What is being asked -
Locate the line bearing "N -2.893 3.341 -3.978" in the material below, then reproduce it and each following line up to and including the line bearing "N 0.838 6.711 -9.551".

Dataset excerpts -
Relaxed structures: Y3Sc3In2N8

In Y3Sc3In2N8, one N atom in 16 (next to 1 In, 2 Sc and 3 Y) was replaced by C, P or S. All runs used one cell of 32 atoms, in which the atoms and the lattice relaxed.

Y3Sc3In2N8 (P2/m), relaxed in r2SCAN+D3(BJ)-ATM:
{"group": "P2/m", "cell": {"a": 5.73, "b": 3.32, "c": 10.935, "beta": 99.05}, "sites": [["In", "1c", 0, 0, 0.5], ["In", "1d", 0.5, 0, 0], ["N", "2m", 0.1232, 0, 0.877], ["N", "2m", 0.3742, 0, 0.6343], ["N", "2n", 0.1129, 0.5, 0.3723], ["N", "2n", 0.3741, 0.5, 0.1215], ["Sc", "1b", 0, 0.5, 0], ["Sc", "2n", 0.2502, 0.5, 0.7537], ["Y", "1h", 0.5, 0.5, 0.5], ["Y", "2m", 0.2466, 0, 0.2453]]}

C substituting for N (next to 1 In, 2 Sc and 3 Y) in Y3Sc3In2N8 (P2/m), 1 in 16, relaxed in r2SCAN:
32
Lattice="-5.7308 3.3449 -0.03 5.7308 3.3449 0.03 1.8543 3.3449 -10.8616" pbc="T T T"
Sc 1.85 5.031 -10.853
In -1.003 6.69 -10.859
Sc 1.85 8.348 -10.853
In 4.716 6.69 -10.844
N 3.767 5.014 -9.536
N 0.921 6.69 -9.531
N 6.645 6.69 -9.5
N 3.767 8.365 -9.536
Sc -0.015 5.021 -8.185
Y -2.909 6.69 -8.225
Y 2.829 6.69 -8.197
Sc -0.015 8.358 -8.185
N -0.956 6.69 -6.911
N 4.791 6.69 -6.881
N 1.812 5.033 -6.848
N 1.812 8.347 -6.848
Y -1.928 5.003 -5.463
In 0.957 3.345 -5.435
Y 3.803 5.032 -5.433
In 0.928 6.69 -5.427
N 0.024 1.666 -4.048
N -2.919 3.345 -3.996
C 2.784 3.345 -3.967
N 0.024 5.024 -4.048
Y -0.956 3.345 -2.68
Sc -3.84 4.994 -2.674
Y 4.766 3.345 -2.624
Sc 1.891 5.041 -2.645
N -1.923 1.679 -1.324
N 0.909 3.345 -1.296
N -1.923 5.01 -1.324
N 0.921 6.69 -1.329

C substituting for N (next to 1 In, 2 Sc and 3 Y) in Y3Sc3In2N8 (P2/m), 1 in 16, relaxed in PBEsol:
32
Lattice="-5.6959 3.3252 -0.0396 5.6959 3.3252 0.0396 1.8243 3.3252 -10.7885" pbc="T T T"
Sc 1.817 5.001 -10.78
In -1.016 6.65 -10.791
Sc 1.817 8.3 -10.78
N 0.9 3.325 -9.464
N 3.725 4.985 -9.465
N 0.907 6.65 -9.464
N 3.725 8.316 -9.465
Y -2.905 6.65 -8.175
Sc -0.029 4.992 -8.136
Y 2.799 6.65 -8.138
Sc -0.029 8.308 -8.136
N -0.968 6.65 -6.875
N 1.792 5.003 -6.808
N 4.743 6.65 -6.834
N 1.792 8.297 -6.808
In 0.947 3.325 -5.394
Y -1.924 4.973 -5.431
Y 3.772 5.003 -5.392
In 0.913 6.65 -5.391
N 0.013 1.655 -4.015
N -2.901 3.325 -3.968
N 0.013 4.995 -4.015
C 2.764 3.325 -3.932
Y -0.957 3.325 -2.667
Sc -3.825 4.963 -2.658
Y 4.73 3.325 -2.603
Sc 1.871 5.012 -2.618
N -1.91 1.669 -1.323
N 0.896 3.325 -1.293
N -1.91 4.981 -1.323
N 0.909 6.65 -1.324
In 2.843 3.325 0.021

C substituting for N (next to 1 In, 2 Sc and 3 Y) in Y3Sc3In2N8 (P2/m), 1 in 16, relaxed in r2SCAN+D3(BJ)-ATM:
32
Lattice="-5.7161 3.3365 -0.0294 5.7161 3.3365 0.0294 1.8505 3.3365 -10.834" pbc="T T T"
Sc 1.846 5.018 -10.826
In -1 6.673 -10.832
In 4.705 6.673 -10.817
Sc 1.846 8.328 -10.826
N 3.76 5.002 -9.512
N 0.92 6.673 -9.507
N 6.629 6.673 -9.477
N 3.76 8.344 -9.512
Sc -0.016 5.009 -8.167
Y -2.902 6.673 -8.203
Y 2.822 6.673 -8.176
Sc -0.016 8.337 -8.167
N -0.952 6.673 -6.894
N 4.781 6.673 -6.865
N 1.808 5.02 -6.83
N 1.808 8.326 -6.83
In 0.954 3.336 -5.422
Y -1.923 4.991 -5.449
Y 3.793 5.019 -5.419
In 0.926 6.673 -5.414
N 0.025 1.662 -4.038
N -2.912 3.336 -3.985
C 2.777 3.336 -3.956
N 0.025 5.011 -4.038
Y -0.954 3.336 -2.674
Sc -3.831 4.982 -2.666
Y 4.754 3.336 -2.619
Sc 1.886 5.027 -2.637
N -1.918 1.675 -1.32
N 0.908 3.336 -1.293
N -1.918 4.998 -1.32
N 0.919 6.673 -1.323

C substituting for N (next to 1 In, 2 Sc and 3 Y) in Y3Sc3In2N8 (P2/m), 1 in 16, relaxed in HSE06:
32
Lattice="-5.6972 3.3415 -0.0183 5.6972 3.3415 0.0183 1.8655 3.3415 -10.8391" pbc="T T T"
Sc 1.864 5.028 -10.834
In -0.97 6.683 -10.828
In 4.711 6.683 -10.826
Sc 1.864 8.338 -10.834
N 3.767 5.009 -9.515
N 0.932 6.683 -9.506
N 6.621 6.683 -9.49
N 3.767 8.357 -9.515
Sc -0.003 5.018 -8.169
Y -2.875 6.683 -8.203
Y 2.828 6.683 -8.183
Sc -0.003 8.348 -8.169
N -0.935 6.683 -6.887
N 4.782 6.683 -6.872
N 1.82 5.028 -6.832
N 1.82 8.338 -6.832
In 0.937 3.341 -5.456
Y -1.916 4.998 -5.445
Y 3.782 5.026 -5.427
In 0.93 6.683 -5.417
N 0.037 1.665 -4.044
N -2.893 3.341 -3.978
C 2.768 3.341 -3.953
N 0.037 5.018 -4.044
Y -0.931 3.341 -2.676
Sc -3.797 4.98 -2.657
Y 4.742 3.341 -2.622
Sc 1.9 5.044 -2.639
N -1.909 1.678 -1.323
N 0.904 3.341 -1.279
N -1.909 5.005 -1.323
N 0.906 6.683 -1.324

P substituting for N (next to 1 In, 2 Sc and 3 Y) in Y3Sc3In2N8 (P2/m), 1 in 16, relaxed in r2SCAN:
32
Lattice="-5.7965 3.3749 -0.0653 5.7965 3.3749 0.0653 1.8094 3.3749 -10.9723" pbc="T T T"
Sc 1.801 5.099 -10.961
Sc 1.801 8.401 -10.961
In -1.04 6.75 -10.93
In 4.728 6.75 -10.909
N 3.764 5.057 -9.613
N 0.86 6.75 -9.619
N 6.651 6.75 -9.562
N 3.764 8.443 -9.613
Y -3.012 6.75 -8.354
Sc -0.081 5.088 -8.316
Y 2.791 6.75 -8.288
Sc -0.081 8.412 -8.316
N 1.751 5.091 -6.956
N -1.05 6.75 -7.025
N 4.753 6.75 -6.974
N 1.751 8.409 -6.956
In 0.806 3.375 -5.694
Y -1.95 5.012 -5.593
Y 3.846 5.113 -5.528
In 0.883 6.75 -5.474
N -0.108 5.109 -4.167
N 5.689 5.016 -4.102
N -2.963 3.375 -3.967
P 2.619 3.375 -3.984
Y -0.817 3.375 -2.793
Y -0.864 6.75 -2.702
Sc -3.763 4.897 -2.527
Sc 2.034 5.228 -2.461
N -1.923 1.708 -1.341
N -4.839 3.375 -1.347
N -1.923 5.041 -1.341
N 0.896 3.375 -1.191

P substituting for N (next to 1 In, 2 Sc and 3 Y) in Y3Sc3In2N8 (P2/m), 1 in 16, relaxed in PBEsol:
32
Lattice="-5.755 3.3556 -0.076 5.755 3.3556 0.076 1.7754 3.3556 -10.901" pbc="T T T"
Sc 1.769 5.068 -10.892
In -1.05 6.711 -10.863
Sc 1.769 8.354 -10.892
In 4.676 6.711 -10.833
N 0.838 6.711 -9.551
N 3.717 5.028 -9.542
N 6.588 6.711 -9.48
N 3.717 8.395 -9.542
Sc -0.098 5.058 -8.273
Y -3.005 6.711 -8.307
Sc -0.098 8.365 -8.273
Y 2.755 6.711 -8.232
N -1.066 6.711 -6.983
N 1.727 5.062 -6.917
N 4.691 6.711 -6.93
N 1.727 8.361 -6.917
In 0.781 3.356 -5.669
Y -1.951 4.984 -5.562
Y 3.804 5.083 -5.486
In 0.865 6.711 -5.444
N 5.636 4.987 -4.067
N -0.119 5.08 -4.143
N -2.941 3.356 -3.934
P 2.578 3.356 -3.944
Y -0.804 3.356 -2.782
Y -0.859 6.711 -2.691
Sc -3.733 4.866 -2.506
Sc 2.022 5.201 -2.43
N -1.901 1.698 -1.344
N -4.817 3.356 -1.342
N -1.901 5.013 -1.344
N 0.883 3.356 -1.178

P substituting for N (next to 1 In, 2 Sc and 3 Y) in Y3Sc3In2N8 (P2/m), 1 in 16, relaxed in r2SCAN+D3(BJ)-ATM:
32
Lattice="-5.7806 3.3661 -0.0632 5.7806 3.3661 0.0632 1.8081 3.3661 -10.9424" pbc="T T T"
Sc 1.799 5.084 -10.93
In -1.036 6.732 -10.902
In 4.717 6.732 -10.883
Sc 1.799 8.381 -10.93
N 3.757 5.043 -9.588
N 0.862 6.732 -9.595
N 3.757 8.421 -9.588
N 6.637 6.732 -9.54
Sc -0.078 5.075 -8.294
Y -3 6.732 -8.328
Y 2.786 6.732 -8.266
Sc -0.078 8.39 -8.294
N -1.041 6.732 -7.005
N 4.746 6.732 -6.959
N 1.75 5.078 -6.936
N 1.75 8.387 -6.936
In 0.806 3.366 -5.675
Y -1.94 4.999 -5.577
Y 3.84 5.1 -5.514
In 0.888 6.732 -5.456
N -0.1 5.093 -4.151
N 5.681 5.005 -4.088
N -2.957 3.366 -3.96
P 2.618 3.366 -3.976
Y -0.822 3.366 -2.781
Y -0.863 6.732 -2.691
Sc -3.761 4.888 -2.522
Sc 2.019 5.21 -2.458
N -1.92 1.704 -1.337
N -4.828 3.366 -1.339
N -1.92 5.029 -1.337
N 0.896 3.366 -1.194

P substituting for N (next to 1 In, 2 Sc and 3 Y) in Y3Sc3In2N8 (P2/m), 1 in 16, relaxed in HSE06:
32
Lattice="-5.7779 3.3647 -0.0567 5.7779 3.3647 0.0567 1.8194 3.3647 -10.9379" pbc="T T T"
Sc 1.806 5.083 -10.923
In -1.025 6.729 -10.895
In 4.724 6.729 -10.882
Sc 1.806 8.375 -10.923
N 3.766 5.041 -9.584
N 0.875 6.729 -9.593
N 3.766 8.417 -9.584
N 6.647 6.729 -9.546
Sc -0.067 5.074 -8.283
Y -2.988 6.729 -8.319
Y 2.795 6.729 -8.261
Sc -0.067 8.385 -8.283
N -1.028 6.729 -7
N 4.758 6.729 -6.955
N 1.76 5.076 -6.934
N 1.76 8.383 -6.934
In 0.819 3.365 -5.675
Y -1.928 4.997 -5.569
Y 3.85 5.097 -5.512
In 0.896 6.729 -5.445
N 5.684 5.004 -4.085
N -0.094 5.09 -4.142
N -2.953 3.365 -3.963
P 2.629 3.365 -3.983
Y -0.829 3.365 -2.778
Y -0.866 6.729 -2.687
Sc -3.766 4.887 -2.522
Sc 2.012 5.207 -2.465
N -1.923 1.702 -1.335
N -4.819 3.365 -1.342
N -1.923 5.027 -1.335
N 0.897 3.365 -1.201

S substituting for N (next to 1 In, 2 Sc and 3 Y) in Y3Sc3In2N8 (P2/m), 1 in 16, relaxed in r2SCAN:
32
Lattice="-5.7968 3.3581 -0.0628 5.7968 3.3581 0.0628 1.8139 3.3581 -10.9294" pbc="T T T"
Sc 1.8 5.065 -10.9
In -1.045 6.716 -10.901
In 4.717 6.716 -10.881
Sc 1.8 8.367 -10.9
N 3.765 5.034 -9.578
N 0.87 6.716 -9.595
N 3.765 8.398 -9.578
N 6.665 6.716 -9.539
Sc -0.096 5.058 -8.3
Y 2.776 6.716 -8.252
Sc -0.096 8.374 -8.3
Y 2.785 3.358 -8.246
N -1.029 6.716 -6.985
N 4.757 6.716 -6.951
N 1.782 5.044 -6.87
N 1.782 8.388 -6.87
In 0.776 3.358 -5.667
Y -1.929 4.981 -5.587
Y 3.868 5.093 -5.524
In 0.926 6.716 -5.432
N 5.761 5.016 -4.056
N -0.036 5.058 -4.119
N -2.961 3.358 -3.985
S 2.698 3.358 -3.977
Y -0.897 3.358 -2.746
Y -0.869 6.716 -2.651
Sc -3.841 4.898 -2.54
Sc 1.956 5.176 -2.478
N -1.947 1.687 -1.35
N -4.832 3.358 -1.36
N -1.947 5.029 -1.35
N 0.928 3.358 -1.262

S substituting for N (next to 1 In, 2 Sc and 3 Y) in Y3Sc3In2N8 (P2/m), 1 in 16, relaxed in PBEsol:
32
Lattice="-5.7573 3.3386 -0.0704 5.7573 3.3386 0.0704 1.7864 3.3386 -10.858" pbc="T T T"
Sc 1.773 5.034 -10.828
In -1.051 6.677 -10.834
In 4.67 6.677 -10.805
Sc 1.773 8.32 -10.828
N 3.722 5.005 -9.508
N 0.856 6.677 -9.531
N 6.612 6.677 -9.466
N 3.722 8.349 -9.508
Sc -0.111 5.028 -8.252
Sc -0.111 8.326 -8.252
Y 2.753 3.339 -8.187
Y 2.744 6.677 -8.194
N -1.037 6.677 -6.949
N 4.705 6.677 -6.912
N 1.763 5.016 -6.83
N 1.763 8.339 -6.83
In 0.756 3.339 -5.635
Y -1.926 4.953 -5.552
Y 3.831 5.063 -5.481
In 0.914 6.677 -5.399
N -0.042 5.027 -4.089
N -2.938 3.339 -3.955
N 5.715 4.989 -4.019
S 2.671 3.339 -3.943
Y -0.889 3.339 -2.731
Y -0.865 6.677 -2.641
Sc -3.813 4.871 -2.522
Sc 1.945 5.145 -2.452
N -1.928 1.676 -1.351
N -4.808 3.339 -1.356
N -1.928 5.001 -1.351
N 0.916 3.339 -1.254

S substituting for N (next to 1 In, 2 Sc and 3 Y) in Y3Sc3In2N8 (P2/m), 1 in 16, relaxed in r2SCAN+D3(BJ)-ATM:
32
Lattice="-5.7807 3.3495 -0.0614 5.7807 3.3495 0.0614 1.8112 3.3495 -10.9004" pbc="T T T"
Sc 1.797 5.051 -10.87
In -1.04 6.699 -10.873
In 4.706 6.699 -10.853
Sc 1.797 8.347 -10.87
N 3.757 5.021 -9.553
N 0.869 6.699 -9.57
N 3.757 8.376 -9.553
N 6.649 6.699 -9.516
Sc -0.094 5.045 -8.278
Sc -0.094 8.353 -8.278
Y 2.779 3.349 -8.223
Y 2.77 6.699 -8.23
N -1.021 6.699 -6.967
N 1.779 5.031 -6.852
N 4.746 6.699 -6.935
N 1.779 8.366 -6.852
In 0.775 3.349 -5.65
Y -1.923 4.967 -5.571
Y 3.858 5.081 -5.509
In 0.926 6.699 -5.418
N -0.031 5.044 -4.106
N -2.952 3.349 -3.978
S 2.693 3.349 -3.968
N 5.749 5.004 -4.044
Y -0.897 3.349 -2.736
Y -0.867 6.699 -2.643
Sc -3.835 4.888 -2.534
Sc 1.946 5.16 -2.472
N -4.819 3.349 -1.353
N -1.941 1.682 -1.346
N 0.928 3.349 -1.262
N -1.941 5.017 -1.346

S substituting for N (next to 1 In, 2 Sc and 3 Y) in Y3Sc3In2N8 (P2/m), 1 in 16, relaxed in HSE06:
32
Lattice="-5.7781 3.3463 -0.0597 5.7781 3.3463 0.0597 1.8135 3.3463 -10.8946" pbc="T T T"
Sc 1.799 5.046 -10.864
In -1.036 6.693 -10.865
Sc 1.799 8.339 -10.864
In 4.707 6.693 -10.848
N 0.873 6.693 -9.565
N 3.758 5.017 -9.548
N 6.65 6.693 -9.514
N 3.758 8.368 -9.548
Sc -0.091 5.042 -8.267
Sc -0.091 8.344 -8.267
Y 2.781 3.346 -8.218
Y 2.773 6.693 -8.225
N -1.017 6.693 -6.963
N 4.749 6.693 -6.929
N 1.781 5.027 -6.847
N 1.781 8.358 -6.847
In 0.777 3.346 -5.649
Y -1.921 4.962 -5.565
Y 3.857 5.076 -5.506
In 0.926 6.693 -5.413
N -0.03 5.038 -4.104
N -2.951 3.346 -3.977
S 2.694 3.346 -3.968
N 5.748 5 -4.044
Y -0.899 3.346 -2.735
Y -0.868 6.693 -2.642
Sc -3.835 4.883 -2.536
Sc 1.944 5.156 -2.476
N -4.816 3.346 -1.356
N -1.941 1.681 -1.345
N 0.928 3.346 -1.263
N -1.941 5.012 -1.345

Final answer -
N -2.893 3.341 -3.978
C 2.768 3.341 -3.953
N 0.037 5.018 -4.044
Y -0.931 3.341 -2.676
Sc -3.797 4.98 -2.657
Y 4.742 3.341 -2.622
Sc 1.9 5.044 -2.639
N -1.909 1.678 -1.323
N 0.904 3.341 -1.279
N -1.909 5.005 -1.323
N 0.906 6.683 -1.324

P substituting for N (next to 1 In, 2 Sc and 3 Y) in Y3Sc3In2N8 (P2/m), 1 in 16, relaxed in r2SCAN:
32
Lattice="-5.7965 3.3749 -0.0653 5.7965 3.3749 0.0653 1.8094 3.3749 -10.9723" pbc="T T T"
Sc 1.801 5.099 -10.961
Sc 1.801 8.401 -10.961
In -1.04 6.75 -10.93
In 4.728 6.75 -10.909
N 3.764 5.057 -9.613
N 0.86 6.75 -9.619
N 6.651 6.75 -9.562
N 3.764 8.443 -9.613
Y -3.012 6.75 -8.354
Sc -0.081 5.088 -8.316
Y 2.791 6.75 -8.288
Sc -0.081 8.412 -8.316
N 1.751 5.091 -6.956
N -1.05 6.75 -7.025
N 4.753 6.75 -6.974
N 1.751 8.409 -6.956
In 0.806 3.375 -5.694
Y -1.95 5.012 -5.593
Y 3.846 5.113 -5.528
In 0.883 6.75 -5.474
N -0.108 5.109 -4.167
N 5.689 5.016 -4.102
N -2.963 3.375 -3.967
P 2.619 3.375 -3.984
Y -0.817 3.375 -2.793
Y -0.864 6.75 -2.702
Sc -3.763 4.897 -2.527
Sc 2.034 5.228 -2.461
N -1.923 1.708 -1.341
N -4.839 3.375 -1.347
N -1.923 5.041 -1.341
N 0.896 3.375 -1.191

P substituting for N (next to 1 In, 2 Sc and 3 Y) in Y3Sc3In2N8 (P2/m), 1 in 16, relaxed in PBEsol:
32
Lattice="-5.755 3.3556 -0.076 5.755 3.3556 0.076 1.7754 3.3556 -10.901" pbc="T T T"
Sc 1.769 5.068 -10.892
In -1.05 6.711 -10.863
Sc 1.769 8.354 -10.892
In 4.676 6.711 -10.833
N 0.838 6.711 -9.551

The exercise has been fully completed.